Almost 20 years ago, I left private practice to work for a nonprofit law firm called Media Access Project (MAP). MAP focused on promoting policies designed to encourage the production of diverse news and views in the electronic media. When I joined MAP in July of 1999, we were facing a crisis of consolidation in the news industry, the rise of polarization, and the dissemination of “fake news” for both commercial and political purposes. Academics and pundits lamented the death of serious journalism, the tyranny of the ever faster news cycle, and the poisoning public discourse with increasingly coarse, angry, and vile commentary that pandered to people’s worst instincts. A new class of wildly popular and increasingly influential pundits sowed distrust for the “MSM” (“mainstream media”) and denounced anyone who disagreed with them as enemies of freedom. Meanwhile, the increasingly vertically and horizontally concentrated news industry cut costs by dramatically cutting reporting staff and reporting resources, and chased “synergies” by using the news to shamelessly cross-promote their entertainment and publishing products. News coverage was increasingly turning into “infotainment” (or, more politely, “soft news”). To the extent political coverage existed outside the polarized world of political punditry, it was reduced from genuine analysis to “horse race” coverage. No one in the news, it seemed, wanted to discuss actual substance – only which political party or politician was “winning” or “losing.” Even worse, a new cottage industry emerged to create and promote “fake news” in the form of Video News Releases and national syndicated broadcasts designed to appear both local and live.

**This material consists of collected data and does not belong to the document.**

Simulation summary

According to BEEF-vdW on rescaled rev-vdW-DF2 geometries, In in place of one Ni atom 0.2 Å below the Al/Ni-terminated NiAl(110) surface (In relaxes off the site) (remark: the same calculation in rev-vdW-DF2 missed its lab check on pure metals) has a substitution energy (In taken from gaseous InH3 minus 3/2 H2, Ni returned to ferromagnetic solid Ni) of -1.63 eV and a segregation energy (from the like site 4.2 Å deep, negative if this site is favored) of -2.94 eV.
At the r2SCAN level, an O atom (bonded to 2 In and 1 Zn; 2.97 Å from the defect) at an O vacancy holding one H (charge +1; as H on metal; the missing O was bonded to 2 In and 2 Zn; nearest metals Zn at 1.8 Å, In at 2.1 Å, In at 2.3 Å, Zn at 2.5 Å and In at 3.1 Å) in amorphous In-Ga-Zn oxide (In:Ga:Zn = 1:1:2) (remark: such values missed their lab check; a learned potential made the glass) shows a quadrupole coupling C_Q of ¹⁷O of 3.61 MHz and a field-gradient asymmetry η of 0.60.
At the LAK on r2SCAN geometries level, an In atom (bonded to 5 O at 2.08 to 2.21 Å) in a-InGaZnO4 (cooling rate 3 K/ps) (defect-free, quenched sample 8) (remark: such values missed their lab check, which had only other elements; a learned potential made the glass) shows a quadrupole coupling C_Q of ¹¹⁵In of 90 MHz.
At the r2SCAN-D4//PBE0-D3(BJ) level, the gas-phase reaction Ge(vinyl)4 → Ge(vinyl)3 + vinyl (remark: not checked against measurements) shows a bond dissociation enthalpy at 298 K of 316.7 kJ/mol.
According to HSE06 + Boltzmann transport with a constant mean free path, P3Sn4 [R-3m] (r2SCAN structure) (remark: the same calculation in r2SCAN missed its lab check; the mean Hall coefficient's sign depends on the scattering that is assumed) has an ordinary weak-field Hall coefficient at 295 K (negative if electron-like) (field along a) of 2.70 ×10⁻¹⁰ m³/C, an ordinary weak-field Hall coefficient at 295 K (negative if electron-like) (field along c) of 3.97 ×10⁻¹⁰ m³/C and an ordinary weak-field Hall coefficient at 295 K (negative if electron-like) (averaged over directions) of 3.12 ×10⁻¹⁰ m³/C.
At the RPBE//r2SCAN+rVV10 level, the reaction Cl(g) → Cl(surface) on Cl-adsorbed Pd(110) (θ = 1.2 Cl/nm², initially adsorbate-free surface) (0.86 nm² cell) (remark: r2SCAN+rVV10 missed its lab check; its electronic state is in doubt; r2SCAN+rVV10's magnetism here may be an artefact) shows a mean reaction energy (from zero up to this coverage) of -2.83 eV.
According to r2SCAN+rVV10//rev-vdW-DF2, the reaction cyclo[C(CHCH3)CHCHCHCH]* + O* → cyclo[C(CHCH2)CHCHCHCH]* + OH* on Rh(111) (remark: the same calculation in rev-vdW-DF2 missed its lab check; the slab's lower magnetic state isn't used) has an activation barrier from the separately adsorbed reactants of 1.35 eV.
According to r2SCAN+rVV10, the reaction HexSH → C6H13S* + H* (by S-H scission; HexSH = hexanethiol) on amorphous Al2O3 with 7.2 OH per nm² (1.11 nm² cell) (remark: one patch of a glass that a learned potential made; the slab has a lower form) has a Bader charge of the reacting Al atom at the transition state of 2.57 e, a Bader charge of the reacting O atom at the transition state of -1.58 e, a Bader charge of the reacting S atom at the transition state of -0.62 e and a Bader charge of the reacting H atom at the transition state of 0.46 e.
According to LAK on r2SCAN geometries, an O atom (bonded to 1 In and 3 Zn; 3.59 Å from the defect) at an O vacancy holding one H (charge -1; as H on metal; the missing O was bonded to 1 In, 1 Ga and 1 Zn; nearest metals Ga at 2.0 Å, In at 2.1 Å, Zn at 2.4 Å, In at 3.2 Å and Zn at 3.5 Å) in amorphous In-Ga-Zn oxide (In:Ga:Zn = 1:1:4) (remark: such values missed their lab check; a learned potential made the glass; it may ionize in a larger cell; metals trap two of the electrons, and in HSE06 such forms are almost never as stable as charge +1) has a quadrupole coupling C_Q of ¹⁷O of -2.23 MHz.
At the RPBE level, a single Ta adatom on the Mo(110) surface (remark: the same calculation in r2SCAN+rVV10 missed its lab check on barriers) shows a hopping diffusion barrier in the easiest direction of 0.512 eV.
At the r2SCAN level, an O atom (bonded to 3 Ga; 2.88 Å from the defect) at an O vacancy (charge 0; the missing O was bonded to 1 In and 2 Ga; nearest metals In at 1.5 Å, Ga at 1.8 Å, Ga at 2.5 Å, Ga at 3.4 Å and Ga at 3.7 Å) in a-InGaO (In:Ga = 1:5) (remark: not checked against measurements; a learned potential made the glass; with the core hole its sign may differ) shows an initial-state O 1s binding-energy shift (relative to its element's mean in the defect-free film) of 0.24 eV and an initial-state O 1s binding-energy shift (relative to the same atom without the defect) of -0.17 eV.
According to ωB97M-V//ωB97X-D3(BJ), the gas-phase dissociation SiPh⁺ → Si⁺ + Ph (remark: not checked against measurements) has a dissociation energy at 0 K of 5.11 eV.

Small wonder that audiences for news increasingly declined, and distrust of the media reached historic levels. To make matters even worse, the “cure” proposed by the Federal Communications Commission (FCC) was to relax the remaining broadcast ownership rules, inviting further consolidation. Only by increasing consolidation, the industry argued, could the news industry survive in the face of fragmenting audiences, emerging competition from the internet, and declining newspaper revenues.

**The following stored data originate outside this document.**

Simulation summary

r2SCAN+rVV10 with HSE06 band edges run on ZnTe, point defect Ta_{Zn} (remark: a charge may not be stable) finished: most positive thermodynamically stable charge state = 2 e
r2SCAN+rVV10 run on perovskite CaTiO3 with 4 Y for Ca and 4 Al for Ti in 8 formula units, one quasi-random cell, stress-free, space group P1 (remark: not checked against measurements) finished: average Ca bond length = 2.449 Å, shortest bond distance involving calcium = 2.296 Å, effective coordination number (ECoN) of Ca = 7.6, maximum deviation of calcium from its ideal crystallographic position = 0.27 Å, average Y bond length = 2.381 Å, shortest bond distance involving yttrium = 2.269 Å
rev-vdW-DF2//r2SCAN+rVV10 run on amorphous Si3N4 with 4.3 NH2 and 4.3 NH per nm², reaction [C8H17O3P]H* + MoCl5 → [C8H17O3P]MoCl4* + HCl at a full inhibitor layer of octylphosphonic acid (bound by OctPO3H2 + NH2* → PC8H18O3* + NH3; 4.3 per nm²), less one molecule per cell,, 1.16 nm² cell (remark: not checked against measurements; a chelated product may be lower; its edge-sharing tetrahedra may be unusually reactive; one patch of a glass that a learned potential made; the reference layer relaxed to a lower form; the separated products may be too high; the slab has a lower form) finished: overall reaction energy, separated reactants to separated products = 0.73 eV
HSE06 run on 4H-SiC (P63mc), nearest-neighbor H_{i}–O_{C} pair, lowest-energy structure taken separately for each charge (remark: not checked against measurements) finished: change in defect formation energy at -1.5% volumetric strain under hydrostatic deformation, charge state -1, Fermi level at the VBM = 102 meV, change in defect formation energy at +1.5% volumetric strain under hydrostatic deformation, charge state -1, Fermi level at the VBM = -107 meV, change in defect formation energy at -2% biaxial strain in the (001) plane for charge state -1, with the Fermi level at the VBM = -186 meV, change in defect formation energy at +2% biaxial strain in the (001) plane for charge state -1, with the Fermi level at the VBM = -145 meV, change in defect formation energy at -1% strain under uniaxial stress along [100] for charge state -1, most favorable orientation, Fermi level at the VBM = -167 meV, change in defect formation energy at +1% strain under uniaxial stress along [100] for charge state -1, most favorable orientation, Fermi level at the VBM = -82 meV
RPBE run on threefold-coordinated Si atom with one dangling bond and three O neighbours, near the interface between SiO2 and Si0.75Ge0.25(001) strained to the Si lattice, 3.6 Å into the amorphous SiO2 from interface 2, total charge 0, reaction: Si-H + H′2 → Si-H′ + HH′ (remark: one path at one site in one model; the same calculation in HSE06 missed its lab check) finished: energy of the reaction's starting structure, taking the isolated uncharged passivated site plus H2 in vacuum as zero = 0.62 eV, transition state (TS) energy with the non-interacting neutral passivated defect and H2 gas molecule as the reference = 2.81 eV, final-state energy relative to the isolated neutral passivated site and gas-phase H2 = 0.12 eV
r2SCAN + T-matrix and Boltzmann transport run on α-Al2O3 (R-3c), Pb on Al's site, charge +1, no free-carrier scattering, 1e20 defects/cm³ (remark: this method missed its lab check on dopants that give free carriers; the defect's scattering is probably a little low; may not be converged in the phonon mesh) finished: in-plane (⊥ c) lattice thermal conductivity at 300 K = 25.4 W m⁻¹ K⁻¹, κL ∥ c at 300 K = 26.5 W m⁻¹ K⁻¹
PBE0-D3(BJ)//ωB97X-D3(BJ) run on gas-phase dissociative electron attachment e⁻ + c-C5H10 → C5H9⁻ (SMILES [CH]1CCCC1) + H, parent molecule: cyclopentane (remark: not checked against measurements) finished: reaction threshold energy from thermochemistry at 0 K = 4.20 eV
DD-PBE0 run on amorphous indium gallium oxide (In:Ga = 1:5 in atomic ratio) with interstitial hydrogen, simulation cell of 180 atoms, sample ID 7 (remark: a learned potential made the glass; the activation energy is too high, to judge by measurements) finished: activation energy for long-range migration out of the deepest trap site, charge +1 = 1.44 eV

That was back in the late 1990s and early 00s. To quote Yogi Berra, “it’s déjà vu all over again.” Except this time, instead of blaming “the internet” and the public’s supposed lack of interest in real news, people now blame Google and Facebook. Why? Because they are big. Because they derive their revenue from digital advertising at a time when print journalism has seen revenue from classified advertising drop precipitously low. Because “Google and Facebook, we hates it precious!,” and one should never miss an opportunity to link a problem to Google and Facebook and proclaim “delenda est!” Likewise, the proposed remedies have a very familiar feel. Allow the news media to consolidate further by relaxing the FCC ownership rules and creating exemptions to existing antitrust law, and/or preserve their historic revenue stream from classified ads (either by destroying Google and Facebook or making them pay tribute to existing media companies). These solutions have particular appeal to incumbent publishers, as they simultaneously absolve the existing media of any responsibility for the current state of journalism and cement the dominance of the existing corporate media giants.

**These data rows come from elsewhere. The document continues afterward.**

DFT results

Compound & Space group & System & Theory & Remark & Result \\
\hline
Ga5InN6 & P3m1 & +0.5% biaxial strain in the (0001) plane & PET-MAD-S 1.6 (machine-learned potential) & - & energy relative to the unstrained cell 0.740 meV/atom; mean in-plane stress, positive in tension 1.920 GPa \\
W3Mo5 & C2, monoclinic & (001)-plane biaxial strain: +1.2% & PET-OMAD-S (machine-learned potential) & - & energy relative to the unstrained cell 5.350 meV/atom; mean in-plane stress, positive in tension 4.641 GPa \\
antifluorite lithium sulphide & Fm-3m, cubic & (001)-plane biaxial strain: +1% & CHGNet 0.3.0+D3(BJ) (machine-learned potential) & - & energy relative to the unstrained cell 0.518 meV/atom; mean in-plane stress, positive in tension 0.616 GPa \\
hexagonal-diamond germanium & P63/mmc, hexagonal & (10-10) in-plane biaxial strain of -2.4%, no out-of-plane cell relaxation & Tersoff (force field) & - & energy relative to the unstrained cell 16.54 meV/atom; mean in-plane stress, positive in tension -5.147 GPa \\
α-cesium chloride & - & (111)-plane biaxial strain: -0.5% & SevenNet-0 (machine-learned potential) & - & energy relative to the unstrained cell 0.092 meV/atom; mean in-plane stress, positive in tension -0.079 GPa \\
Sn2Ge5Si & P3m1 & +3.38% shear strain between [11-20] and [1-100] & SevenNet-l3i5 (machine-learned potential) & - & energy relative to the unstrained cell 2.048 meV/atom; shear stress 0.748 GPa \\
VNb2TaC4 & R3m, rhombohedral & uniaxial strain ∥ [0001]: +1% & MACE-MPA-0 (machine-learned potential) & - & energy relative to the unstrained cell 1.269 meV/atom; uniaxial stress, positive in tension 3.763 GPa \\
WS2 (tungsten disulphide) & P63/mmc, hexagonal & (0001)-plane biaxial strain: +3% & GFN1-xTB (tight binding) & - & energy relative to the unstrained cell 21.56 meV/atom; mean in-plane stress, positive in tension 6.444 GPa \\
In2AlAs2Sb & Imm2 & -1.2% uniaxial strain along [001] & DFT (LDA) & - & energy relative to the unstrained cell 0.703 meV/atom; uniaxial stress, positive in tension -0.604 GPa \\
Ti2Hf3Nb2C7 & Imm2, orthorhombic & (001)-plane biaxial strain: -0.75% & MACE-MPA-0 (machine-learned potential) & - & energy relative to the unstrained cell 2.396 meV/atom; mean in-plane stress, positive in tension -4.452 GPa \\
CdZnO2 & P-4m2, tetragonal & uniaxial strain ∥ [100]: +0.75% & DFT-PBE & - & energy relative to the unstrained cell 0.175 meV/atom \\
Mg2CdZn3O6 & Pmmm & +1.6% biaxial strain in the (001) plane & DFT (r2SCAN) & - & energy relative to the unstrained cell 5.317 meV/atom; mean in-plane stress, positive in tension 5.166 GPa \\
BiSb3SeTe5 & Cm & +2.4% biaxial strain in the (010) plane & PBE+D3(BJ) & - & energy relative to the unstrained cell 7.713 meV/atom; mean in-plane stress, positive in tension 1.536 GPa \\
VNbCN & P3m1, trigonal & (0001)-plane biaxial strain: +1.5% & PET-OMat-S (machine-learned potential) & - & energy relative to the unstrained cell 7.580 meV/atom; mean in-plane stress, positive in tension 7.954 GPa \\
rhombohedral BiAlO3 & - & (0001)-plane biaxial strain: -0.75% & PET-OMAD-S+D3(BJ) (machine-learned potential) & - & energy relative to the unstrained cell 1.679 meV/atom; mean in-plane stress, positive in tension -3.303 GPa \\
NbTi2Si2Ge & P2/m, monoclinic & (001) in-plane biaxial strain of +4.5%, no out-of-plane cell relaxation & PET-MAD-S 1.6 (machine-learned potential) & - & energy relative to the unstrained cell 58.19 meV/atom; mean in-plane stress, positive in tension 12.32 GPa \\
TaAl5 & R-3c, rhombohedral & uniaxial [0001] strain of +2.25%, laterally clamped & DFT (LDA) & doubtful & energy relative to the unstrained cell 6.677 meV/atom \\
NbAsO5 (niobium oxide arsenate) & P4/nmm, tetragonal & uniaxial strain ∥ [110]: +1% & MACE-MPA-0+D3(BJ) (machine-learned potential) & - & energy relative to the unstrained cell 0.574 meV/atom; uniaxial stress, positive in tension 1.368 GPa \\
Cd3MnAs2I2 & P3m1 & -1% uniaxial strain along [1-100] & MACE-MPA-0 (machine-learned potential) & - & energy relative to the unstrained cell 0.324 meV/atom; uniaxial stress, positive in tension -0.306 GPa \\
Sn5SbAs6 & Cm, monoclinic & (100) in-plane biaxial strain of +1%, no out-of-plane cell relaxation & vdW-DF-cx & doubtful: it includes the strain energy of another functional's geometry & energy relative to the unstrained cell 8.532 meV/atom \\
monoclinic WO3 & P21/c & +2% uniaxial strain along [100] & PET-OMAD-S (machine-learned potential) & - & energy relative to the unstrained cell 2.143 meV/atom; uniaxial stress, positive in tension 1.730 GPa \\
ZrSnN2Cl2 & - & sheet, +2% biaxial strain in its plane & DFT-PBEsol & - & energy relative to the unstrained cell 8.078 meV/atom; mean in-plane stress, positive in tension 3.518 N/m \\
NaCl-type hafnium monocarbide & - & +2.25% shear, axes [001] and [110] & PET-MAD-S 1.6 (machine-learned potential) & - & energy relative to the unstrained cell 3.061 meV/atom; shear stress 3.530 GPa \\
ScIn2GaO6 & R3 & -0.8% uniaxial strain along [11-20] & DFT (LDA) & - & energy relative to the unstrained cell 0.519 meV/atom; uniaxial stress, positive in tension -1.681 GPa \\
HfZr2S6 & - & free-standing 2D crystal, in-plane uniaxial ε = +0.75%, ⊥ shortest lattice translation & DFT-PBEsol & - & energy relative to the unstrained cell 0.454 meV/atom; uniaxial stress, positive in tension 0.568 N/m \\
CrTiCN & Pmmm, orthorhombic & (001)-plane biaxial strain: +2.4% & PET-OMat-S (machine-learned potential) & - & energy relative to the unstrained cell 16.99 meV/atom; mean in-plane stress, positive in tension 11.70 GPa \\
RuAl2 & I4/mmm & -0.5% uniaxial strain along [100] & DFT-PBE & - & energy relative to the unstrained cell 0.292 meV/atom; uniaxial stress, positive in tension -1.174 GPa \\
HfZrO4 (HZO) & P-4m2, tetragonal & (001)-plane biaxial strain: -1% & PET-OMat-S (machine-learned potential) & - & energy relative to the unstrained cell 4.011 meV/atom; mean in-plane stress, positive in tension -5.685 GPa \\
Ba2AlTaO6 & P4/mmm & +1.8% shear strain between [100] and [001] & DFT-PBEsol & - & energy relative to the unstrained cell 1.673 meV/atom; shear stress 2.320 GPa \\
CoAgCu3 & Imm2 & -1.5% uniaxial strain along [010], other dimensions held & EAM (force field) & doubtful: it relaxed to a cell whose proportions differ from the given one's by over 8% & energy relative to the unstrained cell 1.556 meV/atom; uniaxial stress, positive in tension -2.574 GPa \\
CoCrS2Br2 & - & free-standing 2D crystal, +1.6% in-plane biaxial strain & PET-OMat-S (machine-learned potential) & - & energy relative to the unstrained cell 4.140 meV/atom; mean in-plane stress, positive in tension 1.503 N/m \\
CdSnSi2O6 & C2/c, monoclinic & (001)-plane biaxial strain: -2.4% & SevenNet-l3i5 (machine-learned potential) & - & energy relative to the unstrained cell 7.716 meV/atom; mean in-plane stress, positive in tension -4.061 GPa \\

It is precisely because the stakes are so high, however, that we need to look with extreme skepticism at proposals primarily designed to prop up the current consolidated and dysfunctional media landscape. If we want to address the very real problems created by a dysfunctional media, we need to separate which of these problems can properly be attributed to dominant platforms and which to structural problems in the traditional news industry. Additionally, legitimate fears of the ability of dominant platforms to act as gatekeepers, or concerns about their outsized influence on the economics of news production and dissemination, should not justify solutions that destroy the extremely important role these platforms have played – and continue to play – in civic engagement and enhancing the creation of new and independent outlets for news.